The very well depicted head and shoulders portrait of a young and beautiful British girl, possibly of Scottish origin, with a slightly aggrieved disposition, strawberry ginger hair, rose tinted cheeks, wearing a lace adorned dress with golden ribbons and a pinned garniture of three snowdrops to her chest, the whole on a deep forest green ground, painted in oils on canvas and remaining unframed and surviving from the latter half of the nineteenth century.
The picture is in un-restored condition and we love it as it is. There are no major losses and the canvas has quite an extensive amount of craquelure to its surface, though heavier in and around the girls dress. There are a few very minor areas of flaked loss and one can see where she once sat in a period frame with an outline to her borders and there are some spots of dirt to the flesh tones. There are three patch repairs to the canvas where it had been split at some stage. We think she looks fantastic in this un-meddled with state.
This work is of the same style as that of Charles Sillem Lidderdale; who was a British artist whose work often focused on portraits of young women in outdoor settings. Lidderdale exhibited 36 paintings at the Royal Academy between 1856 to 1893. This particular picture has some similarity with a work named ‘Ophelia’ by Lidderdale which features very much the same tone, colours and composition. Whoever painted this work had as good a hand as Lidderdale himself.

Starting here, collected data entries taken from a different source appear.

Calculated properties

PbHgSTe (space group P3m1) / GGA-PBE / volume: 36 Å³ per atom
Al3NPAs (space group P3m1) / PET-OMat-S+D3(BJ) (machine-learned potential) / volume: 17 Å³ per atom
AlB5Sb6 (space group Amm2) / PBE+D3(BJ) / volume: 23 Å³ per atom
L12 Pt3In / GGA-PBEsol / volume: 16 Å³ per atom [observed: volume 15.86 Å³/atom (diffraction)]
DFT results

- tetragonal GaMn₃: PBE density of states N(E) averaged over approximately EF ± 0.2 eV 0.723 states/eV per atom, Fermi velocity averaged over the Fermi surface 3.150 10⁵ m/s, electron spin polarization in an energy window around EF -51.91 %, maximum spin magnetic moment on a single atom 3.169 Bohr magnetons [measured: ordered moment = 3 μB (powder, for Mn, neutron diffraction)]
- tungsten sulfide WS₂ (P6₃/mmc), -2.4% (0001) biaxial strain: r2SCAN+D3(BJ)-ATM lowest zone-center optical phonon frequency (negative if imaginary) 24.42 cm^-1
- W-Al compound W₃Al (Immm), under uniaxial strain of +2.4% in the [001] direction: PET-OMAD-S (machine-learned potential) elastic strain energy 6.079 meV/atom, longitudinal stress in uniaxial tension (+) or compression (−) 5.348 GPa
- barium lead tin fluoride Ba₂PbSnF₈ (P4mm): LDA calculated direct band gap 3.311 eV
- Cd₆S₃SeTe₂ (P3m1): PET-OMat-S (machine-learned potential) V/N 30.0 A^3/atom
- CoZnCr4O8 (F-43m): LDA+U net magnetic moment μ 1.07 μB/atom
- sodium strontium yttrium selenide Na₃SrYSe₄ (P4̄3m), cell parameters taken from Na₃CaYSe₄: r²SCAN directional harmonic mean hole mass ⟨1/mh*⟩⁻¹ 1.216 mₑ
- tin hafnium oxide SnHfO₄ (P2₁/c): MACE-MPA-0 (machine-learned potential) formation energy -2.73 eV per atom
- nitratine (NaNO₃): LDA calculated direct band gap 3.139 eV
- Rh-Cu-Al compound RhCuAl₂ (P4/mmm), -2% (001) biaxial strain: WC calculated band-gap energy 0.00 eV
- CoMo₃BC₂ (Cmcm): PBE maximum spin magnetic moment on a single atom 0.000 Bohr magnetons
- Au-Cu-Ag compound Au₃Cu₂Ag₃ (P4̄m2), +3% (001) biaxial strain, out-of-plane dimension fixed: EAM (force field) elastic strain energy 23.56 meV/atom, average in-plane stress (tensile positive) 7.301 GPa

{"formula": "β-Si₃N₄(0001), surface coverage 6.0 NH₂ nm⁻² and 6.0 NH nm⁻²", "case": "reaction N-H* + N-SiH(NMe2)2* → (N)2SiH(NMe2)* + HNMe2 (later ligand exchange; following N-H* + SiH(NMe2)3 → N-SiH(NMe2)2* + HNMe2; the grafted Si is bonded to one NH of the surface), 1.50 nm² cell", "xc": "r2SCAN+rVV10", "remark": "may be largely strain", "r(Si-N), bond formed, in the product geometry [Å]": 1.77}
{"formula": "methylated a-SiO₂ slab modeling SiOCH, bearing 2.8 Si-CH₃ groups and 1.4 OH groups per nm²", "case": "reaction OH* + BuNH2 → C4H10N* + H2O (BuNH2 = butylamine), 1.45 nm² cell", "xc": "r2SCAN+rVV10", "remark": "one patch of a glass that a learned potential made; the slab may have a lower form", "d_Si-N (new bond, product state) [Å]": 1.69}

First-principles data

* N_O defect in amorphous InGaZnO4 with a low mass density of 5.24 g cm⁻³, O site originally coordinated by two Ga at 1.81 and 1.85 Å and one Zn at 2.01 Å: HISS (remark: a learned potential made the glass; not checked against measurements, and a related check on crystals missed; a single hole may be bound too weakly; one site in one model; may include the glass's own relaxation; includes a lasting rearrangement of the glass) effective correlation energy U 1.06 eV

{"compound": "MgZnPb₂Br₈", "space_group": "C2/m, no. 12", "method": "vdW-DF-cx+U", "calculated band gap [eV]": 2.63}
{"compound": "Cs₂PuBr₆", "space_group": "P3̄m1, no. 164", "method": "HSE06+SOC", "calculated band gap [eV]": 2.22}
{"compound": "YTiInAl", "space_group": "P4mm, no. 99", "method": "HSE06", "remark": "not the ground state", "calculated band gap [eV]": 0.00}
{"compound": "Cs₂AgTaSe₄", "space_group": "Fddd, no. 70", "method": "sX-LDA", "calculated band gap [eV]": 2.61}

DFT results

DFT (PBEsol) predicts that neutral V_Ge in a sheet of GeSb2Te4 (28-atom cell) (remark: doubtful) has a work function of 5.27 eV. HSE12 predicts that a (111) film of TaH2 (about 10 Å thick, with Cl for the outermost H) has a work function of 3.55 eV. HSE06 hybrid DFT predicts that the (110) surface of CuAu2Te4 in C2/m (7.9 Å film) has a work function of 5.08 eV. HSE06 hybrid DFT predicts that the Mg4ScZn5(101) surface in P4/mmm, no. 123 (12.8 Å film) has a work function of 3.83 eV.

Calculated properties

## interstitial H near the a-SiO2/a-InGaZnO4 interface, d = 1.9 Å from interface 2 into a-InGaZnO4, bonding: 1 O (q = +1), 1 Zn (q = -1)
HISS results
remark: one site in one model; one charge is only metastable; the glass itself may hold the carrier; the same calculation in HSE06 missed its lab check
thermodynamic transition level ε(+1/-1) relative to the valence band maximum of amorphous InGaZnO4: 3.93 eV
Simulation summary

rhombohedral ordered CsCl0.5Br0.5 (10-10) surface (space group R-3m), thickness t = 7.4 Å / DFT (PBEsol) / ionization potential (IP) 5.07 eV
monoclinic ordered Ge0.5Si0.5O2 (0 0 1) surface (space group P21), thickness t = 7.0 Å / HSE06@PBE / ionization potential (IP) 9.42 eV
Calculated properties

1. CSi2Ge (#31): WC (remark: doubtful: it includes the strain energy of another functional's geometry) energy of mixing from CSi3 and CGe3 in the Pmmn structure 10.69 meV/atom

DFT results

Crystal	Symmetry	Functional	Calculated band gap [eV]
BiInO3	R32	PBEsol	1.67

Computed values

1. TaNbO5 [No. 25], -3% axial strain in the [001] direction: r2SCAN calculated band gap 2.14 eV
2. ordered MoSe0.75Te1.25 [No. 6], (001) in-plane biaxial strain of -3%: HSE06@PBE calculated minimum direct energy gap 1.188 eV
3. diamond (carbon), under 4 GPa: PBE orientationally averaged effective hole mass (harmonic average) 0.345 mₑ [measured: C (diamond, Fd-3m) at ambient pressure: hole mass 0.75 m_e (300 K, density-of-states)]
4. Hf3Zr4N7 [No. 71]: PBE mass density 9.919 g/cm³, avg. NN distance rNN 2.260 Å, cell length a 3.225 Å, unit cell dimension b 4.567 Å, lattice constant c 22.70 Å, ⟨d⟩ from the Zr site to its 6 NNs 2.305 Å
Computed values

DFT (r2SCAN) run on Ni₃ZnSi₂ (P6/mmm, hexagonal), point defect Al_Ni, site fraction 1/18 finished: density of states N(E) averaged over approximately E_F ± 0.4 eV = 0.344 states/eV per atom
r2SCAN+SOC run on Zr₂MoRh (P4/mmm, tetragonal), point defect Pb_Mo, site fraction 1/8 finished: density of states N(E) averaged over approximately E_F ± 0.4 eV = 0.758 states/eV per atom
N12 run on La₂Ir₄CuGa₃ (P-4m2, tetragonal) finished: density of states N(E) averaged over approximately E_F ± 0.4 eV = 0.467 states/eV per atom
DFT (r2SCAN) run on ditantalum silicide (I4/mcm, tetragonal), point defect Nb_Si, site fraction 1/8 finished: density of states N(E) averaged over approximately E_F ± 0.4 eV = 0.699 states/eV per atom
DFT-PBEsol run on TaIr (Pmma), Hf substituting for Ta (site 1 of 2), 1 in 12 finished: density of states N(E) averaged over approximately E_F ± 0.4 eV = 0.780 states/eV per atom
optB88-vdW run on YScPt (P31m, trigonal) finished: density of states N(E) averaged over approximately E_F ± 0.4 eV = 1.008 states/eV per atom
mBEEF run on beta-molybdenum digermanide (I4/mmm, tetragonal), point defect Pb_Mo, 20% Pb substitution finished: density of states N(E) averaged over approximately E_F ± 0.4 eV = 0.421 states/eV per atom
DFT (r2SCAN) run on Zr₄Ti₃N₇ (P-1, triclinic), point defect V_Ti⁰ (site 2 of 2), simulation box of 28 atoms finished: density of states N(E) averaged over approximately E_F ± 0.4 eV = 0.308 states/eV per atom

Calculated properties

Crystal  Symmetry  Case  Method  Mean nearest-neighbour distance [Å]  Shortest Sn nearest-neighbour distance [Å]  Distance from tin to the furthest atom in its first coordination sphere [Å]
S4SnTe  No. 10  [100]–[010] shear strain: +4.5%  HSE06+D3  2.577  2.563  2.572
Crystal	Space group	Method	Remark	Total magnetic moment per atom [μB per atom]
InNi2Tb2	No. 65	r2SCAN	4f moments left out	0.00
(NH4)2NaInF6	Fm-3m	r2SCAN	-	0.00
Cs2Ba2(CO3)3	I213	r2SCAN	-	0.00
CuGaSnS4	P4122	r2SCAN+rVV10	-	0.00
MnSbS3	C2/m	r2SCAN+rVV10	-	0.00
GaRhEr	No. 62	r2SCAN	4f moments left out	0.00
HgCu2SiSe3S	No. 31	r2SCAN	-	0.00
Ni4B3	C2/c	r2SCAN	-	0.00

First-principles data

| crystal | space group | theory | formation energy per atom [eV/atom] |
|---|---|---|---|
| C$_{12}$H$_{16}$Cl$_4$N$_2$Pd | #12 | r2SCAN+rVV10 | -0.24 |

Calculated properties

HISS predicts that rhombohedral Pb₂SiC in R3m, No. 160 (under an applied pressure of 0.5 GPa) has a computed VBM–CBM gap of 0.00 eV.

HSE predicts that tetragonal In₂CS in I-42d, No. 122 (+4.5% strain along [110], no Poisson relaxation) has a threshold energy for strong absorption (10 per micrometer) of 2.890 eV, a spectral reflectance at 589 nm of 23.03 %, a real part of the complex refractive index at 589 nm of 2.830, a 589 nm extinction coefficient of 0.193, a real part of the complex refractive index at 193 nm of 2.058 and a 193 nm extinction coefficient of 2.071.

r²SCAN gives orthorhombic Nb₂Sn₃Ge (niobium tin germanide) in Fdd2, No. 43 a mean atomic volume of 21.4 Å³/atom.

r²SCAN predicts that hexagonal V₄InC₂As in P-6m2, No. 187 has an incompressibility of 180 GPa.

Simulation summary

r²SCAN run on Pt5HgZn4 in P4/m finished: lowest principal value of ρ_e-ph at 300 K from the r2SCAN functional = 3.49 uOhm cm, resistivity anisotropy ρ_max/ρ_min (r2SCAN) = 1.62, phonon contribution to the electrical resistivity at 77 K (Ziman formula) = 0.94 uOhm cm, temperature coefficient of resistivity (TCR) due to electron-phonon scattering at 300 K, calculated with r2SCAN = 0.347 % per K, Drude relaxation time at 300 K (r2SCAN) = 23.3 fs, intraband plasma energy at the r2SCAN level = 6.70 eV
r2SCAN, Reuss's bound at 300 K run on Os15 Pd1 Si16 in #146 finished: B_R (300 K, r2SCAN) = 199.6 GPa
phonons alone in r2SCAN, at 300 K run on Zr2MoN2 in P4/nmm, spin-orbit: if heavy finished: intrinsic (phonon-limited) resistivity ρ_e-ph at T = 300 K (r²SCAN plus SOC correction, if any) = 19.47 uOhm cm, electron mean free path λ at 300 K (r2SCAN, with any SOC correction) = 8.8 nm
r²SCAN run on In1 Nb4 O6 in #123, (001) surface finished: surface energy = 0.6 J m-2
r²SCAN run on N1 O1 Ta1 in #109 finished: mass density = 8.93 g/cm³, energy above the lowest-energy combination of other phases = 74 meV per atom, cohesive energy = 7.30 eV/atom
r²SCAN run on Al2 S3 in #9 finished: heat of formation = -1.2 eV/atom [experiment: Al2 S3 (P61): formation enthalpy -172.9 kcal/mol (298 K, combustion microbomb calorimetry)]
r²SCAN run on BiSbS3 in P21/m finished: magnetic moment = 0.0 μB/atom
SCAN run on Li1 O2 Ru1 in #227 finished: mass density = 6.36 g/cm³, total density of states (TDOS) at E_F = 0.24 per eV per atom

Calculated properties

DFT (PBE) gives CaGaGeH (P3m1) a V/N of 18 Å³/atom. In experiments on it, the volume is 17.90 Å³/atom (diffraction).
DFT (r2SCAN) predicts that HfZrTi$_4$N$_6$ (C2/m, #12) (+0.8% uniaxial strain along [001]) has a V/N of 10 Å³/atom.
DFT (r2SCAN) gives PbSnSTe (Pmm2, #25) (-1% biaxial strain in the (001) plane) a V/N of 31 Å³/atom.
Tersoff (force field) predicts that ordered Ge$_{0.75}$Si$_{0.25}$ (P$\bar{4}$m2, #115) has a V/N of 22 Å³/atom.
DFT (PBE) gives Ca$_2$CrO$_4$ (I4/mmm, #139) (-1.5% biaxial strain in the (001) plane) a V/N of 12 Å³/atom.
DFT (PBE) predicts that LaCu$_2$Ge$_2$ (I4/mmm, #139) has a V/N of 19 Å³/atom.
PET-OMat-S (machine-learned potential) predicts that RuCo$_2$Ni (P4/mmm, #123) (remark: not the ground state) has a V/N of 12 Å³/atom.
DFT (PBEsol) predicts that Rb2CuCl4 (Cmce) (-1% biaxial strain in the (001) plane) has a V/N of 27 Å³/atom. Experimentally, unstrained Rb2CuCl4 (Cmce) has a volume of 28.70 Å³/atom (diffraction).
rigid-ion Morse (force field) predicts that ZrSi$_2$O$_6$ (C222, #21) has a V/N of 18 Å³/atom.
DFT (LDA) gives ordered W$_{0.5}$Mo$_{0.5}$NI (P$\bar{6}$m2, #187) (at 5 GPa) a V/N of 15 Å³/atom.
DFT (LDA) gives Li$_3$PS$_2$Se$_2$ (P2$_1$, #4) a V/N of 20 Å³/atom.
DFT (PBEsol) predicts that HfGe2Si3N8 (Cm) has a V/N of 10 Å³/atom.
DFT (PBEsol) predicts that GaAl$_2$Sb$_3$ (Imm2, #44) has a V/N of 29 Å³/atom.
r2SCAN+D4 predicts that hexagonal La2O3 (P-3m1) has a V/N of 16 Å³/atom. In experiments on La2O3 (Ia-3), the volume is 18.62 Å³/atom (diffraction).
DFT (PBE) predicts that Mg5In (P-62m) (+0.8% biaxial strain in the (0001) plane) has a V/N of 23 Å³/atom.
MACE-MPA-0 (machine-learned potential) gives Ca$_2$BiNbO$_6$ (I4/m, #87) a V/N of 15 Å³/atom.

This picture also features three snowdrops which is the same amount that featured in Dante Gabriel Rosseti’s Blanzifiore (Snowdrops) of 1873 which depicted Jane Burden Morris and the presence of them in both pictures is intended to symbolise purity and hope.
One can clearly see this girl’s personality and character in the way she is shown making this an arresting, haunting and very well realised picture indeed.